Greene's novel is a great argument for the faith, but so is the country in which it was set
My Mexican wanderings are now drawing to an end, and I find myself in the country’s second city, Guadalajara waiting for my flight back home via the United States. Guadalajara, or GDL to use its popular acronym, is a sort of Mexico in miniature. It has some splendours, but many squalours. The most picturesque places in this country are the small colonial towns, such as San Miguel de Allende, Guanajuato and Zacatecas, places with real charm. GDL, by contrast, may have started out as a small colonial town back in the sixteenth century, but it has grown and grown, and swallowed all its near neighbours. It is not the size of Mexico City, but it is as big as London in its extent – a vast sprawl in every direction, consisting mainly of single story houses.
GDL does not have the world class museums that grace Mexico City, or some of its astonishing Art Nouveau architecture, but it does have some rather nice things to see.
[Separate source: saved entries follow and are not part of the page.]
When Hf2ZrSi2Se (Pmmn) is calculated with DFT-LDA, the magnetization M is 0.0 μB per atom.

When LiAg24Sr7F48 (Cmm2) is calculated with HSE06 hybrid DFT (remark: the magnetic order is undecided), the largest local moment is 0.57 Bohr magnetons and the μ_0M_s is 0.01 T.

We ran DFT (PBEsol) on a (11-23)-oriented Pt2ZrAl surface (P6_3/mmc) and found that its surface energy is 2.3 J m⁻².

We ran G₀W₀@r2SCAN (with r2SCAN's spin-orbit coupling added) on GaAl2Se3 (C2/m) and found that its calculated minimum direct band gap (G0W0+SOC) is 3.14 eV and its calculated energy difference between the lowest direct and fundamental quasiparticle gaps (G₀W₀ including spin–orbit coupling) is 0.12 eV.

When a neutral Zn vacancy in Zn4Be12Se15 (I-43m) (Zn-rich) is calculated with r2SCAN+rVV10, the energy of formation is 2.1 eV.

When a neutral Mn vacancy in MnRh3Ga4 (I4/mmm) (Mn-rich) is calculated with r2SCAN meta-GGA, the energy of formation is -0.2 eV.

We ran r2SCAN meta-GGA on the (20-21) surface of La2CuAl3 (P6/mmm) and found that its work function is 3.4 eV.

When a neutral O vacancy in Al2Cr3O12 (P21/c) (O-rich) is calculated with r2SCAN meta-GGA, the energy of formation is 2.8 eV.

We ran r2SCANh on Ca2ZnMn2(CN2)5 (C2/m) and found that its formation energy from the elements is -0.6 eV/atom.

When the (11-20) surface of NaSc6Hf2N9 (R3m) is calculated with r2SCAN meta-GGA, the surface energy is 2.8 J m⁻².

When TaNi6Te2 (I4mm) is calculated with r2SCAN meta-GGA, the area-averaged γ of the equilibrium crystal shape (ECS) is 0.74 J m⁻², the percentage of total facet area from the dominant form in the equilibrium morphology is 62 %, the ECS flatness is 3.48, the crystal elongation from the Wulff construction is 1, the Wulff crystal sphericity is 0.72 and the formation energy of a 5 nm nanoparticle is -0.099 eV/atom.

When RbGdZnSe3 (Cmcm) is calculated with r2SCAN+rVV10, the largest local moment is 6.98 Bohr magnetons, the μ_0M_s is 0.00 T and the energy gain of the FM state over the most stable alternative spin configuration is -2 meV per magnetic atom.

There is the former orphanage, now called the Instituto Cabanas, used as an arts centre, perhaps one of the finest colonial buildings in the country. Built in the classical style, it consists of a series of austerely beautiful patios, with a deconsecrated chapel in the form of a Greek Cross at its centre, decorated with murals by Jose Clemente Orozco, one of this country´s great twentieth century artists.
The Cathedral is in a melange of styles, gothic, baroque and classical, its interior painted white. But for something all of a piece one should go to the Templo Expiatorio some twenty blocks from the centre. This is Mexico´s finest example of neo-Gothic, indeed it probably counts as the finest piece of neo-Gothic anywhere on earth. As the name suggests, the church was a conceived as an expiatory temple to the Blessed Sacrament, in the late nineteenth century. It took almost a hundred years to build. The nave is lined with rose windows, which is most unusual. The buoilding next door has some tracery that is clealry modelled on the Papal Palace at Viterbo, but the main thrill is to be had by approaching the main altar and raising one’s eyes to the vast spire above one, which consists of tracery and coloured glass – the nearest thing one will get to to a gothic dome.
One reason the Temlo Expiatorio took so long to build is that the construction was held back by the Mexican revolution and the attendant persecution of the Church, along with the financial collapse that the revolutionary years brought in their wake. The church was not built to expaite the crimes of the revolution, being conceived before that, but the martyrs of the revolutionary period, most of whom were from Jalisco, the state which has GDL for its capital, are commemeorated in the stained glass.
Funnily enough the Mexican revolution is something we English think we know quite a bit about, as we have all read Graham Greene’s The Power and the Glory which to me will always be one of the greatest books ever written. The novel deals with the persecution of the Church in Tabasco, where it was especially fierce, and where many churches were demolished, but most of the martyrs come from the north of the country, Jalisco and Zacatecas in particular; there church furnishings were destroyed, but buildings were spared, though, as the Cabanas Institute and other places around GDL show, there were plenty that were deconsecrated.
If you have not read The Power and the Glory, please do read it. Don’t let the author’s reputation put you off. It is the greatest argument for Catholicism ever made: and it bears all the signs of being made in Mexico!